Fourth, I think Joseph would say that, although civic engagement can be part of religious life, we should also recognize the limits of mixing religion and politics. In D&C 134 he writes, “We do not believe it just to mingle religious influence with civil government, whereby one religious society is fostered and another proscribed in its spiritual privileges, and the individual rights of its members, as citizens, denied.” We wouldn’t want others to force us to live by their particular religious principles, so we should not force others to live by ours. We do need to remember sometimes, especially in a pluralistic society like ours, that the Lord’s kingdom is “not of this world.”
Fifth, in all our civic interactions, Joseph would have wanted us to engage in public life in a spirit of friendship. He once said, 'Friendship is one of the grand fundamental principles of "Mormonism"; [it is designed] to revolutionize and civilize the world, and cause wars and contentions to cease and men to become friends and brothers.” Joseph, then, wants us to try change this world, not simply wait for a future world to come. He advocates a type of revolutionary action -- a revolution so radical that it will cause war, that great scourge of the human family, to cease. That revolution, however, is not grounded in violence. Instead, the revolutionary Joseph Smith advocates a quiet revolution: not of shouting, but of kindness; not of hostility, but of friendship; not of beating others down, but of lifting them up. Joseph, on this point, may be dismissed by cynics as an idealistic dreamer. And it is true that Joseph Smith was dreamer of sorts, but he was a prophetic dreamer, and his visions, for us Mormons, bear the mark of divine inspiration. We do not have to agree on everything, but we can be friends, and in that civic friendship – more than in the policies we advocate -- the world will find peace. Just think: of all the things Joseph could have said in talking about the most important principles of Mormonism – he could have said priesthood, revelation, and so forth -- he chose to talk about friendship.

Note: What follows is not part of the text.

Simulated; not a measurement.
{"material": "amorphous Si₈₂B₁₈ oxide", "nominal_atomic_percent": {"B": 6.19, "O": 65.64, "Si": 28.18}, "how_its_cells_were_made": "The learned potential PET-MAD-S 1.6 cooled 6 melts of about 99 atoms (starting temperature 4400 to 4500 K) at 120 K/ps, with its pressure corrected to DFT's, to 45% of their starting temperature, and then to 300 K in a few ps. VASP, in r²SCAN+rVV10 without spin, then relaxed each glass's atoms and volume at 0 K. Springs kept the hot anions from pairing. So fast a quench leaves more disorder than a real glass has, and the composition may really crystallise or unmix.", "caution": "Some of these results are doubtful; see the notes after them.", "cell": "Number 6 of 6. One cell's values scatter about the glass's.", "atoms_in_the_cell": {"B": 6, "O": 65, "Si": 28}, "structure": {"method": "A learned potential's quench, last relaxed in r²SCAN+rVV10 by our DFT code.", "cubic_cell_side_angstrom": 11.202, "positions_angstrom": {"B": [[3.37, 6.94, 3.31], [4.77, 8.21, 6.41], [2.81, 2.52, 5.91], [4.69, 0.05, 3.64], [6.98, 0.1, 4.45], [6.43, 5.33, 3.05]], "O": [[6.53, 9.12, 2.88], [6.24, 10.65, 0.64], [10.88, 5.88, 1.75], [8.24, 10.75, 9.43], [8.91, 6.31, 11.18], [8.92, 1.71, 8.05], [0.38, 2.05, 1.08], [8.7, 9.16, 7.32], [2.47, 5.62, 5.83], [9.02, 4.27, 8.49], [1.31, 1.01, 8.38], [8.62, 2.48, 4.64], [7.7, 10.77, 5.49], [1.97, 1.4, 3.03], [7.7, 4.84, 5.37], [7.41, 2.31, 9.75], [5.69, 8.22, 7.43], [4.92, 6.25, 9.08], [6.54, 6.59, 3.35], [2.38, 1.27, 5.59], [1.53, 7.8, 8.68], [10.05, 3.96, 0.14], [9.54, 8.43, 9.71], [2.39, 5.45, 9.25], [7.74, 8.15, 5.06], [2.5, 2.69, 9.84], [9.09, 2.24, 1.94], [5.14, 8.15, 5.07], [11.19, 5.79, 7.92], [3.43, 7.05, 11.04], [10.19, 0.66, 3.71], [2.76, 3.13, 1.25], [6.98, 6.01, 7.54], [3.88, 7.66, 2.3], [10.93, 0.38, 6.27], [2.32, 7.48, 3.96], [7.57, 0.57, 3.31], [4.33, 1.39, 11.2], [6.38, 4.15, 2.73], [2.66, 2.98, 7.19], [3.46, 8.21, 6.74], [5.64, 0.13, 4.61], [8.13, 8.72, 0.68], [1.69, 10.02, 7.22], [9.93, 9.51, 4.99], [7.12, 7.61, 9.62], [10.14, 4.07, 6.15], [1.06, 10.49, 4.33], [4.78, 0.54, 2.38], [0.94, 7.76, 6.17], [9.56, 4.59, 3.57], [6.77, 3.41, 7.36], [10.69, 10.42, 8.59], [9.67, 1.38, 10.7], [3.4, 3.32, 4.96], [4.25, 4.32, 10.75], [0.26, 6.01, 4.35], [5.12, 5.04, 5.95], [3.79, 9.83, 0.65], [5.69, 8.08, 0.61], [0.32, 3.34, 8.39], [0.23, 6.16, 10.47], [3.9, 5.7, 3.68], [3.52, 10.67, 4.02], [0.87, 3.84, 2.97]], "Si": [[0.54, 11.08, 7.59], [6.69, 9.19, 1.23], [7.97, 3.03, 8.37], [1.48, 6.71, 5.1], [8.51, 9.39, 5.74], [1.02, 6.31, 9.08], [10.07, 2.42, 0.66], [1.49, 2.61, 2.1], [9.28, 9.68, 8.74], [8.87, 1.52, 3.36], [3.53, 2.85, 11.06], [10.46, 4.36, 7.72], [10.31, 5.56, 0.27], [9.02, 4.0, 4.97], [2.23, 0.37, 4.23], [3.76, 5.74, 10.08], [8.56, 1.12, 9.57], [3.73, 4.9, 5.11], [11.03, 5.08, 3.13], [6.17, 7.05, 8.46], [6.6, 4.81, 6.55], [8.4, 7.73, 10.61], [6.46, 8.02, 4.1], [10.78, 10.86, 4.83], [4.72, 0.03, 0.85], [1.72, 2.55, 8.45], [4.1, 8.19, 0.8], [1.94, 8.45, 7.24]]}}, "density": {"method": "The volume that VASP's r²SCAN+rVV10 gave after the learned potential's quench.", "known_error": "It was 4% from the measured density (root mean square) in 45 oxide glasses and dense films.", "g_per_cm3": 2.23}, "thermal_conductivity": {"method": "Calculated by the harmonic theory of Allen and Feldman, in r²SCAN+rVV10 without spin, by our plane-wave PAW DFT code. That relaxed the cell's atoms again at its volume, to 0.003 eV/Å, and found its force constants by perturbation theory, at 500 eV and Γ. They were interpolated to 4×4×4 wavevectors, with the long-ranged forces of the Born charges. A mode's diffusivity sums its couplings to the others by the heat flux, and we gave that sum's delta function a Gaussian's standard deviation of 1.6 meV, which is four spacings of the lower half of the modes. The modes have Bose–Einstein statistics, and the structure is frozen at every temperature. Anharmonicity, the long free paths of sound waves, any electrons' heat and a film's interfaces are left out.", "known_error": "It usually reads low, and it failed its check on films. For about 55 bulk oxide glasses at room temperature, it gave a median 0.8 of the measured value, and 0.65 to 1.1 for eight in ten. About a quarter of those were measured as diffusivities, which we multiplied by our own heat capacities. For 19 oxide and nitride films the median was 0.8 too, but that range was 0.5 to 1.6, and it predicted the changes between one laboratory's films no better than assuming none. In–Zn and In–Ga–Zn oxides read 0.45 to 0.75, and no oxide of Hf or Zr could be checked. Other temperatures are nearly unchecked, and the cold values can be much lower still, as Si₃N₄'s was at 100 K.", "at_300_k_w_per_m_k": 0.883, "along_x_y_and_z_at_300_k_w_per_m_k": [0.867, 0.791, 0.992], "by_temperature_w_per_m_k": {"100 K": 0.442, "150 K": 0.614, "200 K": 0.733, "250 K": 0.819, "300 K": 0.883, "400 K": 0.972, "500 K": 1.03, "600 K": 1.06}}, "dielectric_response": {"method": "Perturbation theory in r²SCAN+rVV10 by our DFT code, on a shifted 2×2×2 mesh, with the ions' part from the harmonic modes at Γ. One soft mode can dominate that part in a cell.", "known_error": "These weren't themselves checked against measurements. In 356 oxide cells both constants were a median 2% above those of a method in VASP, whose static constant erred by about 25% against measured oxides. That one was 1.6 to 1.8 times too high for five of nine films with much La or Zr, and only 0.4 to 0.6 of the four highest measured constants, those of Nb₂O₅, SrTa₂O₆, LaLuO₃ and a bismuth borate.", "electronic_dielectric_constant": 2.18, "static_dielectric_constant": 3.85, "mean_born_charges_e": {"B": 2.11, "O": -1.59, "Si": 3.23}}, "notes_on_the_results": {"caution": ["In this cell, as last relaxed in r²SCAN+rVV10 by our DFT code, boron has only two neighbours within 2 Å at 1 of 6 sites. The learned potential's fast quench often leaves such atoms, which a real glass needn't have. In r²SCAN+rVV10, cells with them typically have a harmonic mode at 1,800 to 2,100 cm⁻¹, which cells without them lack."]}, "run_times": ["r²SCAN+rVV10 relaxation, perturbation theory with a field and Allen–Feldman sums in our DFT code (99 atoms): 373 s on 16 vCPUs (AMD EPYC)."]}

Joseph says, in my mind, that our Mormonism, more than telling us the positions we should advocate or the issues we should champion, teaches us the personal qualities that make for good citizens. It is my hope that we can be listeners and learners, as Joseph advised. That we can look out for the “least of these” and grant to others the same religious freedoms that we cherish. All of this, I believe, is circumscribed in the idea of friendship, that Grand Fundamental Principle of Mormonism. And this is the ideal that should govern our civic and political lives.
In the end, Joseph, as with the rest of Christianity, describes God fundamentally as a creator. For Joseph, though, the difference is that God does not create
alone; instead, he calls others in friendship to participate in his work of creation. Joseph talks of God calling together "grand councils," councils in which God gives us a voice in his planning and requests our hands in building a more just and beautiful universe. Working together with others, as citizens, is perhaps another way we can work as creators and as active agents for good. It is my hope that we can be creators and do good with others in the spirit of friendship.